At the end of the set, the band went into a heavy funk song, and in the middle of that there was, predictably enough, a breakdown section where each musician got to solo. Not as predictably, each musician actually shined and didn't go off on a self-indulgently drawn out passage. The band left the stage but the crowd demanded an encore and was rewarded with a two-song performance.

The last number included a guy who will fill in on the band's upcoming, two and a half month tour and it was a funky blues song that would have been way too Zeppelin-esque if someone else had done it. With Tantric Picasso, however, it didn't seem like an overworked rock and roll cliché because there's real passion and an richness of spirit to how this band plays its music.

Before Tantric's set, the five members of the Marrow set up two drum sets, two guitar rigs, a keyboard station in the back with keys facing each other and what looked like an auto harp in the middle on a table thing with bells on top to strike with mallets. Next to this, was a stand with chimes hanging off. What came forth once the band got going was a beautiful and brilliant synthesis of jazz, space rock, dream pop and the avant-garde. What was most impressive in some ways was how the two drummers played complementary rhythms and textures but never seemed to be playing the same thing.

The simple melodies and the subtle but deep layers of each song and how the members seemed to effortlessly contribute an important section of a song without stumbling over each other both vocally and instrumentally was a thing of beauty in itself. Musically, it had that same quality of feeling you get from Broadcast's more organic songs and the ghostlier side of St. Vincent.

Whether or not it's true, this band's performance and songwriting made it feel like you were getting to see a group of people, all talented songwriters and musicians in their own right, who somehow found a way to work together effectively to create something than any of them could individually. Tania Katz's expressive vocals were the most prominent throughout the set but pretty much everyone sang at some point and all well.

When Tommy and the Tangerines took the stage it seemed like someone had brought everyone from their CU Boulder dorm down and there sure was a lot of dancing, the kind that Dave Chappelle talked about in his skit featuring John Mayer. Nonetheless it was kind of refreshing to see people dancing enthusiastically, having fun and participating in the show. It was that kind of blue-eyed soul power pop that happened in the early '80s that some of us have heard so often it fails to have an effect anymore -- like Plimsouls or Orange Juice, but without the ferocity and, well, soul.

The whole thing resembled what Henry Rollins has referred to as "college rock," as in seemingly different but fundamentally pretty mainstream.
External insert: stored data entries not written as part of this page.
Simulation summary

Ba$_3$P$_2$S$_8$ (R$\bar{3}$m) by r2SCAN -> lowest ω$_{opt}$(Γ) (< 0 if imaginary) -34.67 cm-1, average ε$_∞$ 4.995, polarization-averaged long-wavelength refractive index 2.235, refractive index difference n$_e$ − n$_o$ -0.071
Hf$_4$CN$_3$ (Pmmm) by PET-OMAD-S (machine-learned potential) -> atomic volume 11.6 Å3/atom
Ba$_2$MgSb$_2$ (Cmc2$_1$) by PET-MAD-S 1.6 (machine-learned potential) -> bulk modulus K 30 GPa
CsOsF$_6$ (R$\bar{3}$m) by rSCAN -> net magnetization 0.38 Bohr magnetons per atom
Cd2PtAg (P4/mmm) by r2SCAN -> calculated band gap 0.00 eV
Hf$_5$ZrAuSn (Pmm2) by r2SCAN -> atomic volume 20.9 Å3/atom
PbI$_2$ (Cmc2$_1$) by r²SCAN+rVV10 -> Γ-point frequency of the computational cell's topmost phonon branch 126.9 cm-1
Ga$_2$AlN$_2$As (P3m1), fixed Ga$_2$AlN$_2$P cell by MACE-MPA-0 (machine-learned potential) (remark: without LO-TO splitting) -> ω$_{max}$(Γ) 634 cm-1
Ba$_2$Ca$_2$SiGeS$_8$ (Pm) by MACE-MPA-0 (machine-learned potential) -> atomic volume 25.9 Å3/atom
WNi$_3$ (Pm$\bar{3}$n) by PBEsol -> bulk modulus K 270 GPa
NaCdP (F$\bar{4}$3m) by SOGGA -> calculated band gap 0.18 eV
LiPd$_2$In (Fm$\bar{3}$m) by r²SCAN+D3(BJ)-ATM -> average DOS within approximately ±0.2 eV of the Fermi level 0.398 states/eV per atom, mean Fermi velocity ⟨v$_F$⟩ 7.893 10⁵ m/s
Ti2AuAg3 (P4mm) by AM05 -> net magnetization 0.14 Bohr magnetons per atom
CuNi2AuN (P4/mmm) by HSE06 -> formation enthalpy 0.00 eV atom⁻¹
ScRhCu$_4$ (F$\bar{4}$3m) by SCAN -> average DOS within approximately ±0.2 eV of the Fermi level 0.639 states/eV per atom
Tl$_2$Al$_2$SeTe$_3$ (P3m1) by vdW-DF -> atomic volume 36.4 Å3/atom
VRu$_2$Zn (P4/mmm), uniaxial strain ε = -1% along [110] by HSE03 -> calculated band gap 0.00 eV
InGaZnO$_4$ (R3m), uniaxial strain ε = -2% along [0001] by HSE06 -> calculated minimum direct energy gap 3.093 eV; vs lab value: unstrained InGaZnO4 (R-3m): band gap 3.27 eV (powder, optical gap)
ScCuIn (F$\bar{4}$3m), fixed ScZnIn cell by PBEsol -> average DOS within approximately ±0.2 eV of the Fermi level 1.188 states/eV per atom, mean Fermi velocity ⟨v$_F$⟩ 2.693 10⁵ m/s, direction-averaged Drude plasma frequency 3.709 eV, ρ$_{0λ}$ averaged over transport directions 12.80 10⁻¹⁶ Ω m²
Zn$_4$S$_2$SeTe (Amm2) by SevenNet-0+D3(BJ) (machine-learned potential) (remark: without LO-TO splitting) -> ω$_{max}$(Γ) 260 cm-1
CoB (P6$_3$/mmc), fixed PtB cell by HISS (remark: without LO-TO splitting) -> ω$_{max}$(Γ) 838 cm-1
Hf$_3$NbC$_2$N$_2$ (Cmmm) by HSE06 -> average DOS within approximately ±0.2 eV of the Fermi level 0.245 states/eV per atom
L21 NbRu$_2$Ga by vdW-DF-cx -> calculated band gap 0.00 eV
Na2AcScSe4 (P2/m) by SevenNet-0 (machine-learned potential) -> formation enthalpy -1.63 eV atom⁻¹
Mo$_2$N (R$\bar{3}$m) by LDA -> formation enthalpy -0.55 eV atom⁻¹; vs lab value: Mo2N (phase not stated): formation enthalpy -19.5 kcal/mol (298.15 K, combustion calorimetry)
Pb$_4$SnS$_3$Se$_2$ (Imm2) by SCAN+rVV10 -> atomic volume 27.1 Å3/atom
Al2PSb (P3m1), +1% biaxial strain in the (0001) plane by PBEsol (remark: without LO-TO splitting) -> ω$_{max}$(Γ) 408 cm-1
Hf$_4$CuC$_2$S (P$\bar{6}$m2) by PBEsol -> lowest ω$_{opt}$(Γ) (< 0 if imaginary) 46.20 cm-1
Rh$_2$CuAl (P4mm) by r2SCAN -> ρ 9.407 g cm⁻³, mean nearest-neighbour distance 2.512 Å, cell length a 2.920 Å, cell parameter along the c axis 6.134 Å, average distance from the Rh site to its 13 nearest neighbors 2.742 Å
HfSn2Te6 (P-3m1), -1% biaxial strain in the (0001) plane by rVV10 (remark: without LO-TO splitting) -> ω$_{max}$(Γ) 163 cm-1
CaSnSeO$_6$ (P312) by HSE06 -> calculated band gap 4.24 eV
Mg$_5$Ti$_3$ (I4/mmm) by PET-OMAD-S (machine-learned potential) -> lowest ω$_{opt}$(Γ) (< 0 if imaginary) 136.0 cm-1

First-principles data

[PBE] MgZn2O3 (P-3m1, #164): theoretical energy gap = 1.97 eV [lab value: MgZn2O3 (alloy, P63mc): band gap = 3.99 eV (film, optical transmission)]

Simulation summary

According to r2SCAN, La₄HfZr₃O₁₄ [R-3m] has an isotropic aggregate VP of 6.708 km s⁻¹, a transverse acoustic velocity vT in polycrystalline form of 3.737 km s⁻¹ and a θD from the mean sound velocity of 510.0 K.
According to MACE-MPA-0+D3(BJ) (machine-learned potential), monoclinic AlGaO₃ has an excess enthalpy over a mechanical mixture of C2/m Al₂O₃ and C2/m Ga₂O₃ of -11.04 meV/atom.
At the vdW-DF-cx level, the (100) facet of ordered Ti₀.₅Zr₀.₅O₂ [P-42₁m] (7.2 Å thick film) shows an electron affinity of 4.80 eV.
At the PBE level, a carbon-for-nitrogen substitution (site 2 of 3) in ordered Hf₀.₆Ti₀.₄N [R-3m] (6.67% C doping) shows a mean density of states in a window of roughly ±0.4 eV centred on EF of 0.370 states/eV per atom.
According to SevenNet-l3i5 (machine-learned potential), a neutral phosphorus-on-gallium antisite defect (next to 2 As and 2 P) in ordered GaP₀.₅As₀.₅ [F-43m] (32 atoms per supercell, pure elements as reference) has a formation enthalpy of 1.80 eV.
According to r2SCAN, HfZrTiGeO₈ [I-4] has a theoretical largest gap near EF of 3.591 eV and a theoretical HOMO-LUMO energy gap ΔEHL of 3.591 eV.
According to PBE, ordered In₀.₂₅Ga₀.₇₅N [Pm] has a length of lattice vector a of 5.382 Å, a cell parameter along the b axis of 3.299 Å, a lattice parameter c of 5.751 Å, a calculated density of 6.179 g/cc, an average nearest-neighbour interatomic distance of 1.985 Å and an avg. distance from In to its 4 NNs of 2.138 Å.
According to PBEsol, the (100) facet of SnPb₃Se₂Te₂ [C2/m] (7.2 Å thick film) has an electron affinity of 3.94 eV.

Frontman Michael Carrol, though, could not be denied. He struck poses and made faces throughout the show and otherwise served as a charismatic figure that kept your attention, even when the band went off the northern soul thing and into more conventional territory. After the band finished its set with a song about getting wasted, the instant crowd seemed to disappear almost completely and as quickly as it appeared.

Earlier in the evening, Safe Boating Is No Accident played a set that made it seem like a completely different band than what anyone who last saw the group more than two or three months ago. No inspired gimmicks. No obvious attempts to thwart the crowd's expectations with a brilliant and wicked joke. Neil McCormick wasn't playing an upright bass. Leighton Peterson wasn't playing an acoustic guitar. Rather, this Safe Boating was a raw, almost edgy, power pop band stripped of obvious performance art leanings, except in the lyrics where close attention made you realize that the guys haven't dropped their sharp sense of humor.


Personal Bias: Was hoping Tantric Picasso and the Marrow would be good live and wasn't disappointed.

Random Detail: Ran into DIY promoter Claudia Woodman and Julia Wild at the show.

By the Way: Tantric Picasso spent a good deal of the previous evening making homemade CD covers with glue, knick knacks and plastic covers. Each unique. More bands should do this.